Today we celebrate the solemnity of Christ the King, this feast was established in 1925 by Pope Pius the 11th as a response to secularism, a way of life which expels God from human thinking and living; human beings living as if God does not exist. The feast is intended to re-enthrone Christ and to proclaim in a striking and effective manner, the kingship of Christ over individuals, over families, over society, over government, the world, and the entire universe. Strategically, this solemnity is scheduled on the last Sunday of every liturgical year, which enables the solemnity to have two faces. One face looks forward and the other looks backward. In looking backward, the solemnity enables us to acknowledge the kingship of Christ over the preceding year, and in looking forward, it enables us to look up to Christ for the coming year.
In the second reading, we read that Jesus is the alpha, that is the first letter of the Greek Alphabet, and the Omega, that is the last letter of the Greek alphabet. He is the beginning and the end. We look backward to ask for pardon for those areas that we did not surrender all that we have and are to the Alpha and the Omega, and we look forward in hope having learned from our experience of the preceding year.
On this day, as we look backward and look upon him who has been pierced by our sins of the preceding year, we are sorrowful, at the same time we look ahead with hope to our future, healed of our weaknesses and wiser through our experiences. By our redemption through Jesus Christ, we belong to an everlasting reign that can neither be taken away nor destroyed. We look forward, to submit everything to the King of kings in the coming year for his glory, to the shame of the kingdom of darkness, for our sanctification, and for our salvation.

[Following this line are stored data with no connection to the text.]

Within SevenNet-l3i5 (machine-learned potential), GeSiS4 (space group I-4, #82) (biaxially strained by -1% in the (001) plane) is found to have an E_strained − E_unstrained of 0.284 meV per atom and a mean in-plane normal stress in the tension-positive convention of -0.190 GPa. Within WC, zinc-blende aluminum antimonide (remark: without LO-TO splitting) is found to have an ω_max(Γ) of 318 cm⁻¹. Experiment gives it a highest zone-centre phonon of 319 cm⁻¹ (infrared reststrahlen reflectivity). NaFe2O3 (space group P-3m1, #164) was studied in MACE-MPA-0 (machine-learned potential) (remark: not the ground state), where its mean atomic volume equals 11.2 Å3/atom. Measurements on it find a volume of 10.42 Å³/atom (diffraction). Within SevenNet-l3i5 (machine-learned potential), zinc-blende GaSb (space group F-43m) (+2% biaxial strain in the (001) plane) is found to have a mean atomic volume of 30.1 Å3/atom.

Computed values

PET-MAD-S 1.6 (machine-learned potential) run on OsGaO4 [#14], -1% (100) biaxial strain finished: energy relative to the unstrained structure = 2.686 meV atom⁻¹, average in-plane normal stress (+ tensile, − compressive) = -4.253 GPa
vdW-DF-cx run on D019 MoCo3 [P63/mmc] finished: DOS near EF (about ±0.2 eV) = 0.863 states/eV per atom, near-EF spin polarization = -1.97 %, largest atomic spin magnetic moment = 0.281 Bohr magnetons
r2SCAN run on C2H2N4O12 [#14], (010) in-plane biaxial strain of +2.4%, no out-of-plane cell relaxation finished: calculated min. direct gap = 4.588 eV
mTASK run on Na2TlInI4 [#74] finished: calculated E_gap = 4.36 eV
compound  space group  lab value  theory  result
Ca4RhAu3  R-3m  -  DFT-r2SCAN  Im ε_inter at ħω = 3 eV 3.2; Im ε_inter at ħω = 5 eV 5.2
Cs3KPo2  P-4m2  -  r2SCAN+rVV10 shifted to the HSE06 gap  n(0) 1.98; high-frequency relative permittivity 3.92; n(589 nm) 2.17; optical birefringence (λ → ∞) 0.001; Δn(589 nm) 0.003; direct absorption edge (α = 1 μm⁻¹) 2.54 eV
K2LiTiAs2  Ibam  -  r2SCAN+rVV10 shifted to the HSE06 gap  computed absorption threshold measured from the band-gap energy 0.08 eV; direct absorption edge (α = 10 μm⁻¹) 2.76 eV; α_dir(589 nm) 0.22 per μm; theoretical maximum power conversion efficiency of a 0.5 μm thick solar cell from direct absorption 19.0 %
CaSn3I8  R-3m  -  r2SCAN+rVV10  V_zz at the Ca nucleus 0.20 ×10²¹ V/m²; Ca quadrupolar asymmetry parameter η_Q 0.00; magnitude of C_Q(Ca) 0.201 MHz; highest-frequency Ca NQR line 0.043 MHz
NaSbH2Cl8  C2/m  -  r2SCAN+rVV10 shifted to the HSE06 gap  direct absorption edge (α = 1 μm⁻¹) 3.59 eV; computed absorption threshold measured from the band-gap energy 0.17 eV; direct absorption edge (α = 10 μm⁻¹) 4.08 eV; α_dir(589 nm) 0.00 per μm; theoretical maximum power conversion efficiency of a 0.5 μm thick solar cell from direct absorption 0.9 %
NaLiPaS3  P2_1/m  -  DFT-r2SCAN  formation enthalpy -1.71 eV atom⁻¹
SrGa2Se4  I422  -  r2SCAN+rVV10  electron effective mass m* 0.34 m_0
NaGaH4  Cmcm  -  DFT-HSE06  computed min. direct gap 6.22 eV; computed band gap in the presence of spin-orbit coupling 5.93 eV
Cs2AgSb  Cmcm  -  r2SCAN+rVV10  V_zz at the Cs nucleus -5.09 ×10²¹ V/m²; Cs quadrupolar asymmetry parameter η_Q 0.15; magnitude of C_Q(Cs) 0.422 MHz; highest-frequency Cs NQR line 0.090 MHz; V_zz at the Ag nucleus -19.6 ×10²¹ V/m²; Ag quadrupolar asymmetry parameter η_Q 0.03
Ca2Pt2Sn  C2/c  -  DFT-r2SCAN  lightness in the CIE L*a*b* color space 76; a* 0.00; CIELAB b* 3; C* (CIELAB color) 3
PdSi2P3  Imm2  -  DFT-r2SCAN  nearest-neighbour bond length d(Si–P) 2.25 Å; nearest-neighbour bond length d(Pd–P) 2.29 Å
CoF3  C222  CoF3 (perovskite): Néel temperature 460 K  r2SCAN+U  AFM–PM transition temperature T_N 597 K; mean-field ordering temperature 845 K; θ_CW -906 K; bandwidth of the spin-wave dispersion 111 meV; largest spin-wave velocity 37 km/s
CsRbGa2I8  R-3  -  r2SCAN+rVV10  occupation n_4p per Ga atom 1.8; occupation n_5p per I atom 5.3; occupied I 5p band centre relative to the VBM -1.14 eV
LaMnF5  C2/c  -  r2SCAN+U  mean net atomic charge of La from Bader analysis 2.38 e; mean net atomic charge of Mn from Bader analysis 1.67 e; mean net atomic charge of F from Bader analysis -0.81 e
Sr2MgPt3Sn4  P-4m2  -  DFT-r2SCAN  mean atoms-in-molecules (AIM) basin volume for Sr 19.6 Å^3; mean atoms-in-molecules (AIM) basin volume for Mg 7.1 Å^3; mean atoms-in-molecules (AIM) basin volume for Pt 29.3 Å^3; mean atoms-in-molecules (AIM) basin volume for Sn 25.9 Å^3
ZrCoNiGa  F-43m  -  DFT-r2SCAN  volume-specific absorption cross-section σ_abs/V of a small sphere in H₂O (400–700 nm) 11 μm²/μm³; volume-specific absorption cross-section σ_abs/V of a small sphere in H₂O (700–1350 nm) 2.9 μm²/μm³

This celebration of Christ the King reminds us of the ephemeral nature of this world, it reminds us of the passing nature of this world. As one year is ending, a new year is beginning. So, conscious of the passing nature of this world, we are not to hold on to the things of this world for they will all pass away. If you are going through some challenging moments this day, do not be depressed, do not make any harmful decision, these too shall pass away. If things are going on so well for you now, I have good news for you, do not get too excited, these too shall pass away.
It is very interesting how at the beginning of elementary school, it seems like it will last forever, but in no time, we are done, and we are in the final year. Next to that, we are at the beginning of high school, and in no time, we are the most senior and just in another moment we’re at the beginning of college or university, and before we realize it again, we are graduating, yay!!! We feel on top of the world, only to get a job and be at the bottom of the ladder again. So goes the story until we finally come to share eternity with God.
The passing nature of this world brings to mind the frustration we face in our struggle to demystify the mystery behind the insatiability of human wants. We ask, “Why does satisfaction always look like a mirage? Why do we keep wanting and never satisfied?” Food, drinks, etc., promise satisfaction, but not long after consumption, we are hungry again, we are thirsty again. We even experience this in relationships, you have a crush on that lady, you have a crush on that man, and you continue to crave her/his attention, and when you eventually get it, you feel like, “this is my world!” But not long after you get on the same page, you begin to wonder, “Is this all the beauty/handsomeness/charm I saw at a distance?”
Scripture tells us that we are created in the image and likeness of God, and what we share with God is the fact that our souls are imperishable. Our souls have been created to be eternal and imperishable, as such, nothing that is perishable can satisfy that which is imperishable. Nothing that is temporary can satisfy that which is permanent. The origin of all our longing is the soul. The soul is eternal, and it can only be satisfied by that which is eternal. If God who is eternal is not in that food, in that drink, in that relationship, etc. we will never be satisfied. St. Augustin summarizes it this way, “You have made us for yourself, O Lord, and our heart is restless until it rests in you.”
Remember, if we live in this world, nothing will last forever. Hold on to Christ the King who reigns eternally and all those who surrender to him as king will reign with him forever. In the end all will be well in him. According to John Lennon, “Everything will be OK in the end, if it is not OK, it is not the end.
The three readings of today, in different ways, point to the end of this world when Jesus Christ will reign in his glory. The readings are not meant to frighten us, they are not meant to scare us but to give us hope, because Jesus Christ the king wants each one of us to reign with him in his Kingdom, in his resurrection, in his ascension, and in his glory. Let us pray to God to grant us the grace in the coming year to become better Christians to reign with Jesus Christ the king at the end of our sojourn here on earth, through the same Christ our Lord. Amen.
Amen. Thank you father. Your homily added more sense to today’s feast to me.